Having Harada building a new team presumably allows you to move into any other kind of genre you like -- you can mix up robots with aliens, the supernatural with the scientific. Are you enjoying the chance to mess around in different genres within the Valiant Universe?

It's just a much grander pulp exercise. There's only been a few times in my career where I felt like I was tapping into the great pulp writers I loved as a kid, and this is one of them. It's bigger and crazier than we've gone before, so I just want to people to dig on a story that hinges on big ideas and a certain degree of absurdity played straight as hell.

Since creating the Harbinger Foundation, Harada has proven to be one of the most popular characters in Valiant's relaunch, which saw him wander across into other books like "Unity." Is the idea of "Imperium" to specifically continue that idea of a wider, shared Valiant Universe, and play around with unexpected other characters and locales?
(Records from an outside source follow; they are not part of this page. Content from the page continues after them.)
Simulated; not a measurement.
{"formula": "BaTb2ZnO5", "space_group": "Pnma", "property": "band gap", "method": {"name": "HSE06, without phonons or spin–orbit coupling", "program": "our DFT code"}, "notes": ["Real 4f levels can lie within the gap, and absorb light below it.", "The remaining notes are on the crystal's structure and ground state.", "Tb is calculated as trivalent, with its 4f electrons held in the core, so their moment and levels are left out. Its PAW file is pslibrary's, regenerated with an added f projector that was set by agreement with VASP."], "values": {"band_gap_eV": 4.63, "gap_type": "direct", "valence_top_at": "Γ", "conduction_bottom_at": "Γ", "least_direct_gap_eV": 4.63}, "structure": {"cell": {"a": 12.373, "b": 5.727, "c": 7.092}, "sites": [["Ba", "4c", 0.1, 0.25, 0.0768], ["Tb", "4c", 0.2077, 0.25, 0.6197], ["Tb", "4c", 0.4254, 0.25, 0.9], ["Zn", "4c", 0.3495, 0.25, 0.309], ["O", "4c", 0.3997, 0.25, 0.5727], ["O", "8d", 0.0657, 0.5037, 0.6665], ["O", "8d", 0.2248, 0.0022, 0.3572]], "relaxed_in": "r²SCAN", "starting_structure": "a measured one from the Crystallography Open Database"}, "ground_state": {"method": "r²SCAN", "program": "our DFT code", "energy_above_hull_meV_per_atom": 0, "band_gap_eV": 3.6, "magnetic_order_without_4f_moments": "none"}, "notes_on_the_results": {"notes": ["The remaining notes are on the crystal's structure and ground state.", "Tb's filled 4f level can really lie above the anions' bands, and narrow the gap greatly. Tb₂O₃'s measured optical gap is 3.8 eV (quoted by Gillen et al., arXiv:1208.0503), while in our test HSE06 gave 5.1 with Tb's 4f shell frozen."], "on_the_method": {"known_error": "In our tests on crystals other than halides to which it gave 4 to 6 eV, HSE06 missed 14 measured band gaps by 0.4 eV on average, nearly always too narrow, and 28 edges of absorption by as much, either way."}}, "run_times": {"this_property": ["Our DFT code, HSE06 single point with band energies (36 atoms, 18 k-points, bands at 6 k-points): 8.4 min on 16 vCPUs (AMD EPYC)."]}}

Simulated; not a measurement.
{"formula": "MgIn5", "space_group": "P4/mmm", "property": "orbital make-up of the electronic states", "method": {"name": "r²SCAN, with Löwdin's projections of the states", "program": "our DFT code", "known_error": "In our tests on 61 crystals, our DFT code and VASP agreed within 0.05 eV on a centre and 1 point on a share nine times in ten, but another choice of orbitals often changes a share by 10 to 60% of itself, and typically moves a centre by 0.1 eV, or by 0.3 for an early metal's d and 0.7 for a metal's p."}, "notes": ["Our DFT code projects the states on free atoms' orbitals, made orthogonal by Löwdin's method, and our own script averages over energy, so counts and shares are approximate.", "A shell's centre is the mean energy of the middle 80% of its filled states, over all its element's atoms, and its marks are the means around their 10% and 90% points. Its count includes its share of the bonds, so a formally empty shell has one too.", "Energies are from the Fermi level, and states are counted down to −17 eV. A shell may have gaps between its marks, so its centre is a mean and needn't be a level. Weight in a distant band can pull a mark far out, and the centre too.", "Densities of states are of both spins, and are converged to about 5%, except beside narrow peaks and in dips. Those at the Fermi level are averaged over about 0.1 eV, so beside a steep edge they take in its tail.", "The rest of the states lies in shells that aren't named, such as most elements' outer s, or in no orbital, as between the atoms. Most metals' empty p shells aren't projected on, so their neighbours' counts and shares take in part of that weight.", "These states are calculated without spin–orbit coupling, which would split In 5p."], "structure": {"cell": {"a": 3.255, "c": 14.254}, "sites": [["Mg", "1a", 0, 0, 0], ["In", "1d", 0.5, 0.5, 0.5], ["In", "2g", 0, 0, 0.3241], ["In", "2h", 0.5, 0.5, 0.1514]], "relaxed_in": "r²SCAN", "starting_structure": "a calculated one from the Alexandria database"}, "values": {"filled_shells": {"In 5s": {"electrons_per_atom": 1.3, "centre_eV": -4.65, "lower_mark_eV": -8.4, "upper_mark_eV": -1.0}, "In 5p": {"electrons_per_atom": 1.9, "centre_eV": -3.44, "lower_mark_eV": -7.6, "upper_mark_eV": -0.6}}, "states_at_the_fermi_level_per_eV_per_atom": 0.41, "mean_states_per_eV_per_atom_in_ranges_from_the_fermi_level": {"−1.5 to 0 eV": 0.42, "−0.3 to 0 eV": 0.42, "0 to 0.3 eV": 0.41, "0 to 1.5 eV": 0.43}, "shares_at_the_fermi_level_percent": {"In 5p": 63, "In 5s": 27, "the rest": 10}, "states_at_the_fermi_level_per_eV_per_atom_of_its_element": {"In 5s": 0.13, "In 5p": 0.31}}, "ground_state": {"method": "r²SCAN", "program": "our DFT code", "energy_above_hull_meV_per_atom": 19, "magnetic_order": "none"}, "notes_on_the_results": {"notes": ["Within 1.5 eV of the Fermi level the density of states, per eV and atom and averaged over about 0.1 eV, is highest (0.48) at the upper end of that range. Within 1.5 eV of the Fermi level it is lowest (0.40) at +0.90 eV."]}, "run_times": {"this_property": ["Our DFT code, r²SCAN single point with density of states (6 atoms, 363 k-points, 2,000-point k-mesh for the density of states): 28 s on 4 vCPUs (AMD EPYC)."]}}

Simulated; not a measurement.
{"formula": "Li3GaRh2O6", "space_group": "C2/m", "property": "spin–orbit splittings at the band edges", "method": {"name": "r²SCAN with spin–orbit coupling", "program": "dft", "known_error": "In our tests on 11 semiconductors with no atom heavier than tellurium, r²SCAN's split-off energies were typically 5% under the measured ones (in Carrier and Wei, arXiv:cond-mat/0403409), while its gaps are usually too narrow, and its spin splittings have had only one test against measurement (Sakano et al., arXiv:1205.3005)."}, "notes": ["The bands, and so the gap, were made self-consistent with spin–orbit coupling, with no atom moved.", "The crystal has an inversion, which with time reversal keeps every level twofold, so no band's spins are split.", "Coordinates of k are in the reciprocal axes of the conventional cell.", "The remaining notes are on the crystal's structure and ground state.", "In our tests on compounds of Rh, Ir, Pd, Pt or Au with oxygen or a halogen, the gap in r²SCAN was typically 30 to 50% narrower than HSE06's, which may itself be too wide."], "values": {"r²SCAN_gap_without_the_coupling_eV": 2.21, "r²SCAN_gap_with_the_coupling_eV": 2.21, "valence_top_at": "near k = (0.08, 1, 0.29)", "conduction_bottom_at": "near k = (0.17, 1, 0.37)", "valence_spin_splitting_meV": 0, "valence_spin_splitting_coefficient_α_eV_Å": 0, "conduction_spin_splitting_meV": 0, "conduction_spin_splitting_coefficient_α_eV_Å": 0}, "structure": {"cell": {"a": 5.188, "b": 8.992, "c": 5.044, "beta": 110}, "sites": [["Li", "2a", 0, 0, 0], ["Li", "4g", 0, 0.3274, 0], ["Ga", "2d", 0, 0.5, 0.5], ["Rh", "4h", 0, 0.1666, 0.5], ["O", "4i", 0.2491, 0, 0.727], ["O", "8j", 0.2393, 0.3368, 0.7287]], "relaxed_in": "r²SCAN", "starting_structure": "a calculated one from the Alexandria database"}, "ground_state": {"method": "r²SCAN", "program": "dft", "energy_above_hull_meV_per_atom": 3, "magnetic_order": "none"}, "notes_on_the_results": {"notes": ["Without the coupling, neither edge is a threefold level that lies clear of the other bands, so no split-off energy is given."]}, "run_times": {"this_property": ["r²SCAN+SOC single point with band energies (12 atoms, 100 k-points, with a search for the band edges over many further k-points): 11 s on 16 vCPUs (Intel Xeon)."]}}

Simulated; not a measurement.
{"formula": "ZrNiSn", "space_group": "F-43m", "property": "elastic stiffness", "method": {"name": "r²SCAN, from the stresses under strains of about 1% with the atoms relaxed, at 0 K", "program": "dft", "known_error": "In our tests of r²SCAN on semiconductors and insulators without moments, the bulk modulus was typically 6% from the measured one (167 crystals), and the shear modulus 4%, mostly too high (57)."}, "notes": ["The constants are the independent ones, in Voigt's notation.", "The first three moduli are a polycrystal's, as Hill's means of Reuss's and Voigt's bounds, and they give the sound speeds and the Debye temperature. The hydrostatic bulk modulus is a single crystal's, in the limit of zero pressure. The minimum conductivity is Cahill's estimate of what vibrations alone would carry in the same solid fully disordered, at high temperature, and isn't the crystal's.", "An elastically stable crystal can still have unstable vibrations.", "The values leave out spin–orbit coupling.", "The remaining notes are on the crystal's structure and ground state.", "In an intermetallic compound, boride, carbide or silicide of a transition metal, the gap in r²SCAN can be too wide as well as too narrow."], "caution": "The crystal's structure or ground state is in some doubt; see the notes after the results.", "values": {"bulk_modulus_GPa": 132, "shear_modulus_GPa": 80.9, "young_modulus_GPa": 202, "poisson_ratio": 0.25, "elastically_stable": true, "elastic_constants_GPa": {"C11": 257, "C12": 69.5, "C44": 73.4}, "density_g_per_cm3": 7.81, "hydrostatic_bulk_modulus_GPa": 132, "bulk_modulus_bounds_GPa": [132, 132], "shear_modulus_bounds_GPa": [80.4, 81.5], "universal_anisotropy_index": 0.07, "bulk_over_shear_modulus": 1.63, "young_moduli_along_x_y_z_GPa": [227, 227, 227], "linear_compressibilities_along_x_y_z_per_TPa": [2.53, 2.53, 2.53], "longitudinal_sound_speed_km_per_s": 5.54, "transverse_sound_speed_km_per_s": 3.22, "mean_sound_speed_km_per_s": 3.57, "debye_temperature_K": 398, "minimum_lattice_thermal_conductivity_W_per_m_K": 0.93}, "measured": ["The measured Debye temperature is 398 K, from speeds of sound (quoted by Shastri and Pandey, arXiv:1911.05680, 2019).", "Measured: Debye temperature 398 K (from elastic constants, speeds of sound).", "Measured: Poisson's ratio 0.249 (half-Heusler, polycrystal, hot-pressed).", "Measured: Poisson's ratio 0.249 (half-Heusler, polycrystal, RUS).", "Measured: Poisson's ratio 0.262 (half-Heusler, polycrystal, RUS).", "Measured: Young's modulus 214 GPa (half-Heusler, polycrystal, PECS sintered, RUS).", "Measured: Young's modulus 187.7 GPa (half-Heusler, polycrystal, RUS).", "Measured: Young's modulus 187.7 GPa (half-Heusler, polycrystal, hot-pressed, RUS).", "Measured: density 7.81 g/cm³ (MgAgAs type, X-ray density, X-ray powder diffraction).", "Measured: shear modulus 85 GPa (half-Heusler, isotropic polycrystal, printed as c44, RUS).", "Measured: shear modulus 75.1 GPa (half-Heusler, isotropic polycrystal, printed as c44, RUS)."], "structure": {"cell": {"a": 6.114}, "sites": [["Zr", "4a", 0, 0, 0], ["Ni", "4c", 0.25, 0.25, 0.25], ["Sn", "4b", 0.5, 0.5, 0.5]], "relaxed_in": "r²SCAN", "starting_structure": "a calculated one from the Materials Project"}, "ground_state": {"method": "r²SCAN", "program": "dft", "energy_above_hull_meV_per_atom": 0, "magnetic_order": "none"}, "notes_on_the_results": {"notes": ["The remaining notes are on the crystal's structure and ground state.", "Learned potentials relaxed some other structures of this formula and put them higher, and DFT didn't calculate them, so one may still be lower."]}, "run_times": {"this_property": ["r²SCAN relaxation in a fixed cell for the elastic constants, 2 runs (3 atoms, 1,024 k-points, 3 steps): 14 to 71 s each on 4 vCPUs."]}}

Absolutely. Look, I'd love to just get to play with my toys and never have anyone come crashing in to my stories, but that's not life. I think it would be cool if Harada's frustration is, in a way, my own. He has his own plans. He has stuff he needs to do, but here comes the Valiant U, controlled by some of the greatest creators in comics, and he's got to deal with it.

It'll piss him off, but it's part of the gig of being Harada.

In "Harbinger," Harada typically was quite restrained, but lately you've been bringing him into some real trouble and exploring a whole new side to him. What interested you most in dropping the floor out from under him here, exposing him to the world, and leaving him in such a dangerous situation?

I think it's interesting to watch a profoundly measured, controlling person, have to start improvising, and that's what we're doing with Harada. Before, he often took every little decision into account before he acted. But that didn't work. His second great empire fell. Now he's just making it up as he goes along. I find that really fascinating.

"Harbinger" could have been the end of his story, but instead we're immediately picking up with a completely new angle on the character.

Yeah, that's really fun for me. I'm a real context-oriented guy, and I saw a chance here to do something I've been unconsciously working towards for a lot my career: A chance to fully engage in the political context of a world with super-powered beings in it. Now, I know I'm not the first to do this, but my take is more "politicalsploitation." Remember Captain America punching out Hitler? I want to do that today, with my characters. I want them to take the world stage, as we see it right now, and fuck shit up.

I'm not sure if that's ethical storytelling, it very well may not be, but it sounds like a crazy fun thing to do. And I couldn't do that until I exposed Harada to the world, until I made him an uncontrollable force. Thematically, it's a trip, since the incarnation of Harada we know from "Harbinger" was really a bit of a comment on capitalism. But now we can explore issues of democracy and totalitarianism. Which, with the record low voter turnout in America and democracy under the boot of extremism in flashpoints all across the world, seems like a pretty topical topic.

And besides, I don't want to just do the same thing over and over again with Harada. I could've kept the status quo of the Renegades forever, you know? Just let them be who they are, do their thing. But that's because they're just kids. Writing them is a more human, down to Earth experience. Harada is an opera. He's big and bold. He affects the arc of human history. It makes more sense for him to have tremendous shifts in his path.

Valiant has a number of conflicted leads, from X-O Manowar's unwieldy sense of vengeance to The Eternal Warrior's anger issues. Where do you think Harada sits within that? Do you see a heroic edge to him -- albeit one that will only be seen by the public if his new plan succeeds?

I think Harada, along with maybe Archer, Livewire and Faith, is the most inherently heroic character in the Valiant Universe. I just think Harada has a bigger vision and therefore a more impossible task set out for himself. And that vision creates a disconnect sometimes between what is right in the moment and what is wrong. That's why people think he's a villain.

But all who do bad things are not villains. And all who do good things are not heroes.